REQUIRED ACTION: In the text about Phillip and his children, who did Phillip ask to help his children after his wife died?

DOCUMENT EXTRACT:
>>>

Phillip’s wife passed in 2010. He looks you in the eyes when he says that.  She had a massive heart attack and, less than 30 minutes later, was dead.  Phillip’s hands, placed side by side, flat on the table, hint at the grief he still carries, even though his posture and voice are relaxed.

Phillip has two children. After his wife died, he knew he was struggling.  He also knew his children needed good care and worried he couldn’t provide it.  So Phillip asked his parents to help them.  But then his life spiraled further out of control.

Over the next eight years, Phillip and his children went through a lot. He was in and out of jail, and his children went into the foster care system.

Leaning forward, hands still on the table, Phillip says, “Yeah, I had to go through all that to get where I am.” Then he looks away.  His statement seems to be a reminder to himself, more than it’s intended for you.

<<<

AVAILABLE DATA:
>>>

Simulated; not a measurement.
{"series": "Ag adatoms on metals' bcc (110) faces", "what_changes": "the substrate's metal", "about": "These values are gathered from the members' own records, and the series may have further members that aren't given here. A pair of members is compared in the methods that have both. The methods disagree on it if two put it in opposite orders, each by more than any stated margin, and it's otherwise too close to tell if one is within that margin. Signs are counted likewise. A percentage is null where the mean size is within the margin. Agreement between methods doesn't show that they're right.", "quantities": [{"quantity": "barrier for hopping, in the easiest direction, in eV", "methods_and_checks": ["Plane-wave PAW in the DFT code. Sites and paths were searched on a learned potential that was corrected to each member's first method, and were converged in every semilocal one, while any hybrid's values are single points. A barrier for hopping is the highest saddle on the lowest route that was found from the adatom's lowest site to a copy of it, less that site's energy. On flat faces, mostly of metals, r²SCAN+rVV10's barriers have a median error of 28% against 84 measurements, which misses our mark of 20%."], "members": [{"member": "Mo(110)", "r²SCAN+rVV10": 0.185, "PBEsol": 0.19, "RPBE": 0.136}, {"member": "Ta(110)", "r²SCAN+rVV10": 0.283, "PBEsol": 0.297, "RPBE": 0.235}, {"member": "W(110)", "r²SCAN+rVV10": 0.214, "PBEsol": 0.22, "RPBE": 0.159}], "agreement": {"margin": 0.02, "all methods": {"on_each_member's_sign": {"agree": 3, "disagree": 0}, "on_each_pair's_order": {"agree": 3, "disagree": 0}}, "PBEsol against r²SCAN+rVV10": {"on_each_member's_sign": {"agree": 3, "disagree": 0}, "on_each_pair's_order": {"agree": 3, "disagree": 0}, "mean_difference": 0.00833, "mean_absolute_difference_as_percent_of_the_mean_size": 3.7, "mean_absolute_difference_in_changes_between_members_as_percent_of_their_mean_size": 9.2}, "RPBE against r²SCAN+rVV10": {"on_each_member's_sign": {"agree": 3, "disagree": 0}, "on_each_pair's_order": {"agree": 3, "disagree": 0}, "mean_difference": -0.0507, "mean_absolute_difference_as_percent_of_the_mean_size": 22.3, "mean_absolute_difference_in_changes_between_members_as_percent_of_their_mean_size": 7.1}}}, {"quantity": "adsorption energy, in eV", "methods_and_checks": ["Plane-wave PAW in the DFT code. Sites and paths were searched on a learned potential that was corrected to each member's first method, and were converged in every semilocal one, while any hybrid's values are single points. An adsorption energy is from the clean slab and the free atom, and is negative where the atom binds. Against 26 measured adsorption energies of metal atoms, nearly all on metals, r²SCAN+rVV10's median error is 26% (0.53 eV; always guessing the measured median gives 15%), and it binds too strongly in 21. That misses our mark of 10%."], "members": [{"member": "Mo(110)", "r²SCAN+rVV10": -3.065, "PBEsol": -3.031, "RPBE": -2.242}, {"member": "Ta(110)", "r²SCAN+rVV10": -3.476, "PBEsol": -3.372, "RPBE": -2.607}, {"member": "W(110)", "r²SCAN+rVV10": -3.171, "PBEsol": -3.121, "RPBE": -2.321}], "agreement": {"margin": 0.02, "all methods": {"on_each_member's_sign": {"agree": 3, "disagree": 0}, "on_each_pair's_order": {"agree": 3, "disagree": 0}}, "PBEsol against r²SCAN+rVV10": {"on_each_member's_sign": {"agree": 3, "disagree": 0}, "on_each_pair's_order": {"agree": 3, "disagree": 0}, "mean_difference": 0.0627, "mean_absolute_difference_as_percent_of_the_mean_size": 1.9, "mean_absolute_difference_in_changes_between_members_as_percent_of_their_mean_size": 17.0}, "RPBE against r²SCAN+rVV10": {"on_each_member's_sign": {"agree": 3, "disagree": 0}, "on_each_pair's_order": {"agree": 3, "disagree": 0}, "mean_difference": 0.847, "mean_absolute_difference_as_percent_of_the_mean_size": 26.2, "mean_absolute_difference_in_changes_between_members_as_percent_of_their_mean_size": 11.2}}}]}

<<<

FINISHED EXERCISE: His parents.